Now, I do still feel the old caffeine desire from time to time. Every once in awhile it'll hit me, and I'll think longingly about the earl grey of yore.

But oddly enough my experience of chocolate has completely changed. I have two unopened bars of chocolate by my desk, the remnants of a much larger stash, and I occasionally look at them, sort of checking my inner mechanism to see if I'd like a piece. I'm not totally avoiding caffeine after all, and a piece of chocolate every once in awhile wouldn't go against my plans. But when I look at those bars of chocolate, I don't experience a pleasurable sensation of imagining the taste and texture of the chocolate. Instead, the flavor seems like merely an afterthought, compared with the inconvenience of actually eating it. I'd have to take it out of its wrapper, and break off a piece without getting my fingers too chocolaty, and then I'd have to have the chocolate in my mouth and suck on it for awhile, during which time it would be inconvenient to speak, or drink, or eat other things. The memory of the taste, or of the effect of the chocolate on my mind, has faded almost completely. The inconvenience of it is apparently all that remains.

When I first gave up chocolate, or when I was just about to give it up, the thought of not eating chocolate was almost antithetical to my very being. Not eat chocolate? Why, whatever could that mean? The idea of leaving my apartment without a pocket full of a complete selection of the available chocolates in my possession, would fill me with panic. What if I happened to be sitting down somewhere with a little time? What would I do without chocolate?

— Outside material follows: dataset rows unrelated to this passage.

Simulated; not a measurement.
{"formula": "BaZrSe3", "space_group": "P6_3/mmc", "property": "vacancy", "of": {"defect": "Se vacancy", "charge": 0}, "method": {"name": "r²SCAN+rVV10 supercell, relaxed in a fixed cell", "program": "dft", "known_error": "In 25 pure metals the vacancy's energy was 0.3 eV from the measured one on average and up to 1.1 eV off; no alloy or metallic compound was checked, and of magnetic compounds only two oxides, whose O vacancies were 0.3 and 0.9 eV too high."}, "notes": ["It is in a supercell of 60 atoms that repeats every 12.4 Å.", "In the compound the chemical potential of Se is at most its element's, and wherever it is lower, the vacancy costs less by as much.", "The remaining notes are on the crystal's structure and ground state.", "A real form can lie above another if it is made at high pressure or temperature. DFT can also misrank two forms, as r²SCAN puts rutile above anatase, and hcp Co above bcc."], "caution": "Some of these results are doubtful; see the notes after them.", "structure": {"cell": {"a": 7.161, "c": 6.389}, "sites": [["Ba", "2c", "1/3", "2/3", 0.25], ["Zr", "2a", 0, 0, 0], ["Se", "6h", 0.8268, 0.6536, 0.25]], "relaxed_in": "r²SCAN+rVV10", "starting_structure": "a calculated one from the Materials Project"}, "values": {"formation_energy_with_its_atom_put_in_its_element_eV": 1.37, "the_same_with_no_atom_moved_eV": 2.89, "element_as": "trigonal Se (space group P3_121)", "change_of_net_moment_muB": null}, "ground_state": {"method": "r²SCAN+rVV10", "program": "dft", "energy_above_hull_meV_per_atom": 76, "magnetic_order": "none"}, "notes_on_the_results": {"notes": ["Another defect let the crystal relax to a form that is 21 meV per atom lower, so the crystal is unstable at 0 K, and these numbers are for the undistorted form.", "Relaxing moves the nearest atoms: 2 Zr by 0.36 Å outwards.", "The defect shifts the Fermi level of so small a cell, so the energy can lie 0.5 eV above a lone defect's.", "A learned potential (PET-OMat) finds the crystal itself ready to distort, which may be its own error, so DFT started from the undistorted crystal. Other minima weren't looked for, and one may be lower.", "It came out with a moment of 0.6 μB, which isn't settled, since r²SCAN gives false moments to some non-magnetic metals.", "The remaining notes are on the crystal's structure and ground state.", "The crystal lies 76 meV per atom above another structure of this formula, one from the Materials Project in space group Pnma.", "The ground state's bands, in r²SCAN+rVV10, touch or overlap only slightly, and that functional can close a real gap."]}, "run_times": {"this_property": ["The learned potential PET-OMat, relaxations of a supercell with a vacancy (59 atoms, 1 defect position): 2.1 min on 16 vCPUs (AMD EPYC).", "r²SCAN+rVV10 relaxation in a fixed cell, 3 runs (3×3×3 k-mesh): from 1.9 min (59 atoms, 7 steps) to 2.8 min (59 atoms, spin-polarised, 4 steps) on 16 vCPUs (AMD EPYC), summing to 7.0 min.", "r²SCAN+rVV10 single point, 6 runs: from 9 s (10 atoms, 750 k-points) to 7.0 min (59 atoms, 5×5×5 k-mesh, spin-polarised) on 16 vCPUs (AMD EPYC), summing to 16 min.", "r²SCAN+rVV10 single point (10 atoms, 162 k-points): 12 s on 4 vCPUs (AMD EPYC).", "Together these used 6.7 vCPU-hours.", "Its runs, timed or not, include those on the perfect crystal, but not any shared ones behind its element's energy."]}}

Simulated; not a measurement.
{"formula": "C18H20CuN2O10S2", "space_group": "P-1", "property": "magnetic ground state among collinear orders", "method": {"name": "r²SCAN+rVV10", "program": "dft", "known_error": "On insulators without a U in our tests, it told rightly whether a magnet has a net moment or is an antiferromagnet in 124 of 135, missed measured ordered moments by 0.4 μB on average, and gave an order to 9 of 22 that really have none. Its competing phases and elements may have used any of our builds. Put on one zero, their energies agreed within 0.13 meV per atom in nine of ten, but about one magnetic run in fifty ended in another state."}, "notes": ["The moments are spins alone, and a site's is that within a sphere whose radius is about 0.4 of its atom's shortest bond.", "A label such as O3 counts that element's sites, in the structure's order.", "r²SCAN binds monovalent Cu in oxides too weakly against divalent Cu and the metal, by about 0.1 eV for each Cu atom in our test against measurement. So it makes Cu₂O unstable against CuO and Cu, though the real one is stable.", "Without a U, the gap in r²SCAN+rVV10 of a compound with moments on an open d shell can be several times too narrow."], "caution": "Some of these results are doubtful; see the notes after them.", "structure": {"cell": {"a": 6.712, "b": 7.114, "c": 11.715, "alpha": 104.28, "beta": 90.98, "gamma": 110.03}, "sites": [["N", "2i", 0.2641, 0.1545, 0.9462], ["H", "2i", 0.0286, 0.2128, 0.4201], ["H", "2i", 0.0813, 0.6588, 0.8087], ["H", "2i", 0.1315, 0.7742, 0.4601], ["H", "2i", 0.2276, 0.9862, 0.5926], ["H", "2i", 0.2041, 0.6265, 0.0098], ["H", "2i", 0.3538, 0.3506, 0.7119], ["H", "2i", 0.3943, 0.2991, 0.3785], ["H", "2i", 0.4209, 0.0571, 0.376], ["H", "2i", 0.4827, 0.1753, 0.0793], ["H", "2i", 0.4949, 0.2656, 0.5121], ["Cu", "1a", 0, 0, 0], ["C", "2i", 0.0052, 0.8741, 0.2012], ["C", "2i", 0.1335, 0.8218, 0.5561], ["C", "2i", 0.2269, 0.2018, 0.8459], ["C", "2i", 0.2211, 0.5053, 0.2144], ["C", "2i", 0.3641, 0.6743, 0.0526], ["C", "2i", 0.3905, 0.3123, 0.7917], ["C", "2i", 0.4006, 0.625, 0.1569], ["C", "2i", 0.4634, 0.2149, 0.9971], ["C", "2i", 0.4871, 0.2246, 0.4156], ["O", "2i", 0.0572, 0.8314, 0.2897], ["O", "2i", 0.0414, 0.4087, 0.1437], ["O", "2i", 0.1344, 0.9816, 0.1412], ["O", "2i", 0.2648, 0.7623, 0.7543], ["O", "2i", 0.2449, 0.499, 0.3167], ["S", "2i", 0.2467, 0.6728, 0.6198]], "relaxed_in": "r²SCAN+rVV10", "starting_structure": "a measured one from the Crystallography Open Database"}, "values": {"magnetic_order": "ferromagnetic", "kind_of_order_is_decided_in_this_method": false, "net_moment_μB_per_formula_unit": 1.0, "magnetisation_T": 0.023, "site_moments_μB": {"N": 0.05, "Cu": 0.65, "O3": 0.07}}, "ground_state": {"method": "r²SCAN+rVV10", "program": "dft", "energy_above_hull_meV_per_atom": 219}, "notes_on_the_results": {"notes": ["The lowest orders that were compared lie within 1 meV per magnetic atom of each other, so in this method the crystal would order only below about 10 K, if at all, unless other pairs of spins couple more strongly.", "Its volume ends 8% smaller than in the measured structure from which it began. The calculation leaves out thermal and zero-point expansion.", "The magnetic order is undecided, since the lowest states are too close to rank with confidence. One of them has opposed spins and no net moment, and the values are for another.", "This is the lowest state found from nine collinear starts. With the full k-points, and relaxed only where that promised a gain, the best other state, in which the share of Cu–Cu pairs that are opposed is none at 6.71 Å, all at 7.11 Å and none at 11.72 Å, lies within 0.1 meV per Cu of it."]}}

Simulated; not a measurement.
{"formula": "PbCdZnF6", "space_group": "P-31c", "property": "spin–orbit splittings at the band edges", "method": {"name": "r²SCAN with spin–orbit coupling", "program": "dft", "known_error": "In our tests on 11 semiconductors with no atom heavier than tellurium, r²SCAN's split-off energies were typically 5% under the measured ones (in Carrier and Wei, arXiv:cond-mat/0403409), while its gaps are usually too narrow, and its spin splittings have had only one test against measurement (Sakano et al., arXiv:1205.3005)."}, "notes": ["The bands, and so the gap, were made self-consistent with spin–orbit coupling, with no atom moved.", "The crystal has an inversion, which with time reversal keeps every level twofold, so no band's spins are split.", "The remaining notes are on the crystal's structure and ground state.", "Without spin–orbit coupling, the gap in r²SCAN of a halide of Tl or Pb is typically about 10% too narrow.", "With spin–orbit coupling a gap in r²SCAN is usually too narrow, so it needn't be nearer the real one than the gap without."], "values": {"r²SCAN_gap_without_the_coupling_eV": 4.1, "r²SCAN_gap_with_the_coupling_eV": 3.89, "valence_top_at": "H", "conduction_bottom_at": "Γ", "valence_spin_splitting_meV": 0, "valence_spin_splitting_coefficient_α_eV_Å": 0, "conduction_spin_splitting_meV": 0, "conduction_spin_splitting_coefficient_α_eV_Å": 0}, "structure": {"cell": {"a": 5.618, "c": 10.244}, "sites": [["Pb", "2b", 0, 0, 0], ["Cd", "2c", "1/3", "2/3", 0.25], ["Zn", "2d", "2/3", "1/3", 0.25], ["F", "12i", 0.0263, 0.371, 0.6399]], "relaxed_in": "r²SCAN", "starting_structure": "a calculated one from the Alexandria database"}, "ground_state": {"method": "r²SCAN", "program": "dft", "energy_above_hull_meV_per_atom": 42, "magnetic_order": "none"}, "notes_on_the_results": {"notes": ["Without the coupling, neither edge is a threefold level that lies clear of the other bands, so no split-off energy is given."]}, "run_times": {"this_property": ["r²SCAN+SOC single point with band energies (18 atoms, 48 k-points, with a search for the band edges over many further k-points): 17 s on 16 vCPUs (Intel Xeon)."]}}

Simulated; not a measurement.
{"formula": "Cs2CuNbS4", "space_group": "Fddd", "property": "refractive index and optical absorption", "method": {"name": "r²SCAN+rVV10 by independent particles, moved to HSE06's gap, without excitons, local fields, phonons or spin–orbit coupling", "program": "dft", "known_error": "In our tests on 54 crystals with direct gaps over 1.2 eV, it missed the refractive index measured below the gap by 3% on average, while Abbe numbers were about a quarter too high, and absorption near the edge was often only half the measured."}, "notes": ["The onsets share the error of HSE06's gap. In our tests on nine compounds of Cu with an early transition metal, HSE06 was usually too wide, by 0.3 eV on average, and in two such oxides of Ag it was within 0.25.", "The remaining notes are on the crystal's structure and ground state.", "r²SCAN+rVV10 puts Cu's and Ag's filled d levels too high, so such a compound's gap is typically 0.6 to 1.1 eV too narrow, and can close."], "structure": {"origin_choice": 2, "cell": {"a": 5.589, "b": 13.998, "c": 24.602}, "sites": [["Cs", "16g", 0.125, 0.125, 0.4475], ["Cu", "8a", 0.125, 0.125, 0.125], ["Nb", "8b", 0.125, 0.125, 0.625], ["S", "32h", 0.1205, 0.2819, 0.9274]], "relaxed_in": "r²SCAN+rVV10", "starting_structure": "a calculated one, made by putting other elements into a structure from the Materials Project or the Crystallography Open Database and relaxing it with the learned potential PET-OMat"}, "values": {"refractive_index_at_long_wavelengths": 2.15, "electronic_permittivity": 4.61, "refractive_index_at_589_nm": 2.27, "refractive_index_at_589_nm_by_polarisation": {"along a": 2.43, "along b": 2.2, "along c": 2.17}, "birefringence_at_long_wavelengths": 0.212, "birefringence_at_589_nm": 0.266, "abbe_number": 12, "onset_of_direct_absorption_at_1_per_μm_eV": 3.39, "onset_above_band_gap_eV": 0.42, "onset_of_direct_absorption_at_10_per_μm_eV": 3.47, "direct_absorption_at_589_nm_per_μm": 0, "efficiency_of_an_ideal_solar_cell_0.5_μm_thick_by_direct_absorption_percent": 1.5}, "ground_state": {"method": "r²SCAN+rVV10", "program": "dft", "energy_above_hull_meV_per_atom": 0, "magnetic_order": "none"}, "notes_on_the_results": {"notes": ["Every transition is moved up by 0.85 eV, which makes the least direct gap 3.37 eV, as in HSE06. The band gap in HSE06 is 2.97 eV, and without phonons nothing is absorbed between the two.", "The transition across r²SCAN+rVV10's least direct gap, at Γ, is weak: its Kane energy 2|p|²/m is 0.20 eV, as a mean over polarisations (0.00 along a, 0.60 along b and 0.00 along c). The first transition at that point whose mean Kane energy is 1 eV or more lies 0.44 eV higher. But absorption is strong just above that gap, so the transition across the least direct gap doesn't describe the edge.", "The polarisations' onsets lie close together: their spread, from where one reaches 1 per μm to where all do, is 0.07 eV.", "Up to 10 eV, the mean ε₂, smoothed by 0.1 eV, has 6 peaks, of which the lowest in energy and the most prominent are 3.4 at 3.6 eV, 4.9 at 4.4 eV, 4.3 at 4.9 eV and 5.9 at 6.5 eV.", "Sunlight (AM1.5G) offers 2.0 mA/cm² above the band gap of 2.97 eV, of which a film 500 nm thick on a mirror, with no reflection at its front, absorbs 0.6 by direct transitions. With only the radiative loss of a perfect absorber with that gap, a film's efficiency would be 1.5%. With so indirect a gap a real film also absorbs with a phonon's help, as silicon does, and could be far more efficient."]}, "run_times": {"this_property": ["HSE06 single point with band energies (16 atoms, 30 k-points, bands at 5 k-points): 47 s on 32 vCPUs (Intel Xeon).", "r²SCAN+rVV10 single point with independent-particle optics (16 atoms, 40 k-points, 169 bands, k·p interpolation between the k-points): 75 s on 4 vCPUs (AMD EPYC).", "r²SCAN+rVV10 single point with independent-particle optics (16 atoms, 40 k-points, 1 k-point for the optics, 46 empty bands): 49 s on 4 vCPUs (AMD EPYC).", "Together these used 33 vCPU-minutes."]}}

And now, here I am, virtually never eating any chocolate, virtually never drinking caffeinated beverages, and never caffeinated tea or coffee. The experiences of not drinking caffeine and of not eating chocolate are different from each other, in the sense that I do sometimes get a hankering for certain teas while I never get a serious hankering for chocolate. But the experience of being without those things is vastly different from the experience of being with them. The way I think of it in my head as I live my life, is that now, I feel much more human, my responses are more what I might expect them to be, and I can relate to myself in ways that feel natural and more like introspection. The way I remember feeling on caffeine, is like I was constantly being shocked with electrodes, and never given a chance to reflect, and my entire existence was a series of reactions and responses. I feel like the world around me now is a place of discovery and activity, and not the other thing.

Of course, I do realize that some people love being shocked with electrodes, and I'm in favor of that. But I do feel better with not so much caffeine. And I do feel that although when I think about it the change is pretty extreme, when I don't think about it I don't notice being much different at all.